Monastic Life09 Mar 2006 03:28 am

Perseverance and stability are intimately linked in the life of the monk. They are fundamental elements in his life, habits of mind if you will, a part of the very fabric of his identity. Stability is so important that that it is one of the three promises a monk takes on the day of his profession; the promise to remain a member of a particular community of individuals as they each and together seek to follow their God. They become not so much like trees rooted in one place, but more like fellow sailors on a ship at sea, pledging to remain faithful to their captain, Christ, who is first faithful to them.

Unfortunately, today, words like perseverance and stability are at odds with the prevalent cultural ethos, and so they’re often misunderstood, if thought of at all. Perseverance is simply the carrying out, day-to-day, of the promise one has made. It’s the opposite of straining against the tide of events, refusing to adapt and learn, like some monastic Oedipus. But faithfulness, while not being blind, is a challenge to men and women of any age, and most certainly for us today. We want to keep our cards close to the vest, and our options open, ready, when things get difficult, to fold our hand and move on. We’re all familiar with the litany of divorce statistics, etc. Are we any happier for our fickleness?

It is by way of the monk’s promise to be true to God’s vision for him that the haze begins to lift and he begins to see. It takes time, and so the wisdom of perseverance and stability. In the end, it is his need for God and his unspeakable knowledge of His faithfulness that preserves him and sustains him through his own tendency toward unfaithfulness. Because God loves him he can be true. (Hebrews 12:1)

Peace!

Monastic Life03 Mar 2006 10:59 pm

God is at the center of the monk’s life, yet often a man or woman enters the monastery with an unclear notion of the why of his or her motivation. There is a sense felt within that this is what God wants and the way God intends to reveal himself to him. Almost always, there is at a deeper level a belief that this is where he will grow and experience self-realization, in effect, where he will become his true self. All this is very good, but not the real story when it comes to a vocation to monastic life. The real story has a twist.

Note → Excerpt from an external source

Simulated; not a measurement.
{"formula": "Ba7SnBi2O2", "space_group": "I4/mmm", "property": "refractive index and optical absorption", "method": {"name": "r²SCAN+rVV10 by independent particles, moved to HSE06's gap, without excitons, local fields, phonons or spin–orbit coupling", "program": "dft"}, "notes": ["Coordinates of k are in the reciprocal axes of the conventional cell.", "The remaining notes are on the crystal's structure and ground state.", "Without spin–orbit coupling, the gap in r²SCAN+rVV10 of a compound of Pb, Bi or Po can be far wider than the real one, as it is in PbTe and Bi₂Te₃."], "caution": "Some of these results are doubtful; see the notes after them.", "structure": {"cell": {"a": 5.357, "c": 29.175}, "sites": [["Ba", "2a", 0, 0, 0], ["Ba", "4e", 0, 0, 0.1987], ["Ba", "8g", 0, 0.5, 0.0937], ["Sn", "2b", 0, 0, 0.5], ["Bi", "4e", 0, 0, 0.3204], ["O", "4e", 0, 0, 0.0955]], "relaxed_in": "r²SCAN+rVV10", "starting_structure": "a calculated one from the Alexandria database"}, "values": {"refractive_index_at_589_nm": null, "onset_of_direct_absorption_at_1_per_μm_eV": null}, "ground_state": {"method": "r²SCAN+rVV10", "program": "dft", "energy_above_hull_meV_per_atom": 6, "magnetic_order": "none"}, "notes_on_the_results": {"notes": ["The unshifted direct gap is under 0.15 eV. The dipoles grow as one over that gap, and a shift doesn't shrink them, so the absorption near the edge can be far too high. So none of the figures in these notes is given as a value.", "Optical spectrum by independent particles, in the DFT code with r²SCAN+rVV10, without excitons, local fields, phonons or spin–orbit coupling. Every transition is moved up by 0.12 eV, which makes the least direct gap 0.21 eV, as in HSE06. The band gap in HSE06 is 0.17 eV, and without phonons nothing is absorbed between the two.", "The transition across r²SCAN+rVV10's least direct gap, at the zone-boundary point k = (0, 0, 1), is allowed: its Kane energy 2|p|²/m is 2.19 eV, as a mean over polarisations (3.3 across c and 0.00 along c). That is summed over the 2 transitions within about 0.03 eV of the lowest.", "Averaged over polarisations, absorption reaches 1 per μm (10⁴ cm⁻¹) at 0.22 eV, which is 0.05 eV above the band gap of 0.17 eV, and 10 per μm at 1.11 eV. At 589 nm (2.10 eV) it is 22 per μm.", "Some polarisation reaches 1 per μm at 0.21 eV, and at 0.68 eV all of them do, a spread of 0.47 eV. By axis, it is first reached at 0.21 eV across c and 0.68 eV along c.", "Up to 7 eV, the mean ε₂, smoothed by 0.1 eV, has peaks of 7.6 at 1.7 eV, 9.9 at 2.7 eV and 9.0 at 3.7 eV.", "With the ions held, the mean permittivity is 16.79 in the static limit, for a long-wave index of 4.10 and a birefringence of 1.040. At 589 nm the mean refractive index is 3.02 (2.93 across c and 3.18 along c), with a birefringence of 0.245. That photon's energy lies above the direct gap, so the index there is the real part of a complex one, and can change fast with the wavelength. The mean index rises by 0.2148 from 656 to 486 nm, for an Abbe number of 9.4, which doesn't count, since the crystal absorbs at or near those wavelengths.", "Sunlight (AM1.5G) offers 69.0 mA/cm² above the band gap of 0.17 eV, of which a film 500 nm thick on a mirror, with no reflection at its front, absorbs 68.8. With only the radiative loss of a perfect absorber with that gap, the film's efficiency would be 0.9%.", "The shift exceeds the gap that it corrects, so the strength of the absorption near the edge is uncertain. With Bi, spin–orbit coupling could lower the edge by anything from almost nothing to about 1.2 eV, and no value from this spectrum is corrected for that. If p, d or f levels of Bi form a band edge, spin–orbit coupling mixes them, which can shrink the spread between polarisations."], "on_the_method": {"known_error": "Our tests don't cover a spectrum that fails its checks."}}, "run_times": {"this_property": ["HSE06 single point with band energies, 4 runs (12 atoms, 49 k-points): from 29 s to 32 s (both of those: bands at 3 k-points) on 16 vCPUs (AMD EPYC), summing to 2.0 min.", "r²SCAN+rVV10 single point with independent-particle optics (12 atoms, 128 k-points, 64-point k-mesh for the optics, 170 bands, k·p interpolation between the k-points): 69 s on 4 vCPUs (Intel Xeon).", "r²SCAN+rVV10 single point with independent-particle optics (12 atoms, 128 k-points, 1 k-point for the optics, 52 empty bands): 49 s on 4 vCPUs (Intel Xeon).", "Together these used 41 vCPU-minutes."]}}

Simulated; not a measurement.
{"formula": "Tl2CeI4Br2", "space_group": "C2/m", "property": "orbital make-up of the electronic states", "method": {"name": "r²SCAN+rVV10, with Löwdin's projections of the states", "program": "our DFT code", "known_error": "In our tests on 61 crystals, our DFT code and VASP agreed within 0.05 eV on a centre and 1 point on a share nine times in ten, but another choice of orbitals often changes a share by 10 to 60% of itself, and typically moves a centre by 0.1 eV, or by 0.3 for an early metal's d and 0.7 for a metal's p."}, "notes": ["Our DFT code projects the states on free atoms' orbitals, made orthogonal by Löwdin's method, and our own script averages over energy, so counts and shares are approximate.", "A shell's centre is the mean energy of the middle 80% of its filled states, over all its element's atoms, and its marks are the means around their 10% and 90% points. Its count includes its share of the bonds, so a formally empty shell has one too.", "Energies are from the valence-band top, and states are counted down to −12 eV, or −17 for Tl 6s, Tl 6p, Ce 5d, I 5p and Br 4p. A shell may have gaps between its marks, so its centre is a mean and needn't be a level. Weight in a distant band can pull a mark far out, and the centre too.", "The shares of the highest filled and the lowest empty state are means over any states that are degenerate with them. Those within 0.3 eV can differ, since a flatter band nearby can outweigh that state.", "The rest of the states lies in shells that aren't named, such as most elements' outer s, or in no orbital, as between the atoms. Most metals' empty p shells aren't projected on, so their neighbours' counts and shares take in part of that weight.", "The d shell of Ce is wide enough to take in part of the neighbours' states, so its weight in the filled states can be too high.", "These states are calculated without spin–orbit coupling, which would split Br 4p, Ce 4f, I 5p and Tl 6p.", "The remaining notes are on the crystal's structure and ground state.", "r²SCAN leaves the 4f electron of trivalent Ce at the Fermi level, which can make an insulator a metal. A partly filled 4f shell has several states in r²SCAN, and a calculation can end in one that is up to 0.1 eV per atom above the lowest.", "Without spin–orbit coupling, the gap in r²SCAN+rVV10 of a halide of Tl or Pb is typically about 10% too narrow."], "caution": "The crystal's structure or ground state is in some doubt; see the notes after the results.", "structure": {"cell": {"a": 13.557, "b": 8.111, "c": 8.154, "beta": 128.05}, "sites": [["Tl", "4i", 0.2401, 0, 0.7432], ["Ce", "2a", 0, 0, 0], ["I", "8j", 0.0504, 0.2577, 0.7936], ["Br", "4i", 0.2497, 0, 0.3414]], "relaxed_in": "r²SCAN+rVV10", "starting_structure": "a calculated one from the Alexandria database"}, "values": {"filled_shells": {"Tl 6s": {"electrons_per_atom": 2.0, "centre_eV": -3.95, "lower_mark_eV": -4.6, "upper_mark_eV": -0.8}, "Tl 6p": {"electrons_per_atom": 0.8, "centre_eV": null, "lower_mark_eV": null, "upper_mark_eV": -0.8}, "Ce 5d": {"electrons_per_atom": 2.1, "centre_eV": null, "lower_mark_eV": null, "upper_mark_eV": -1.0}, "Ce 4f": {"electrons_per_atom": 1.0, "centre_eV": -0.77, "lower_mark_eV": -1.7, "upper_mark_eV": -0.3}, "I 5p": {"electrons_per_atom": 5.2, "centre_eV": -1.23, "lower_mark_eV": -2.6, "upper_mark_eV": -0.4}, "Br 4p": {"electrons_per_atom": 5.3, "centre_eV": -1.78, "lower_mark_eV": -2.8, "upper_mark_eV": -0.7}}, "shares_within_0.3_eV_of_the_valence_band_top_percent": {"I 5p": 78, "Br 4p": 11, "Ce 4f": 5, "Tl 6s": 3, "Tl 6p": 1, "Ce 5d": 1, "the rest": 1}, "shares_within_0.3_eV_of_the_conduction_band_bottom_percent": {"Ce 4f": 96, "I 5p": 3, "Br 4p": 1}, "shares_of_the_highest_filled_state_percent": {"I 5p": 99, "Ce 5d": 1, "the rest": 1}, "shares_of_the_lowest_empty_state_percent": {"Ce 4f": 100}}, "ground_state": {"method": "r²SCAN+rVV10", "program": "our DFT code", "energy_above_hull_meV_per_atom": 68, "magnetic_order": "none"}, "notes_on_the_results": {"notes": ["Part of Tl 6p lies far down, among the s bands, which pull its lower mark down to −11.8 eV, and can pull its centre too, which comes out at −3.20 eV, so neither is given as a value.", "Part of Ce 5d lies far down, among the s bands, which pull its lower mark down to −11.5 eV, and can pull its centre too, which comes out at −2.90 eV, so neither is given as a value.", "The remaining notes are on the crystal's structure and ground state.", "The crystal's relaxation moved far from the starting structure.", "Its Ce comes out tetravalent, with no moment, which is doubtful in a compound without N, O, F or Cl: in our tests Ce was trivalent in all 30 such compounds that had a gap and a measured structure, though most of their formulas ask for that. So the real crystal, if it exists, may have moments on Ce, and then a narrower gap or none, whatever the method's usual error."]}, "run_times": {"this_property": ["Our DFT code, r²SCAN+rVV10 single point with density of states (9 atoms, 5×5×5 k-mesh, 10×10×10 k-mesh for the density of states): 97 s on 16 vCPUs (Intel Xeon)."]}}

As Michael Casey points out in his latest book, Strangers to the City: Reflections on the Beliefs and Values of the Rule of Saint Benedict, the monastic life is not really about self-realization, but rather self-transcendence, a much more profound process, the process of conversion. This becomes clear to the neophyte monk at some point or other in his journey when he realizes that his original conscious motivations for discerning the monastic way, though good, were only the tip of an iceberg that has yet to reveal itself. The Holy Spirit’s work on him is here beginning to bear fruit, though it is often felt as an extreme inner challenge. Perseverance emerges in his lexicon as a fundamental practice, and he begins to understand its place in monastic history and his own monastic identity.

Every monk at some point goes through an identity crisis, where his cherished ideas of who he is and what he is all about come into question. His reliance on the grace of Christ is no longer just a nice theological theorem, but a matter of survival. He begins to let go of his facades, and surrender to the love of God. He’s beginning to become a real monk.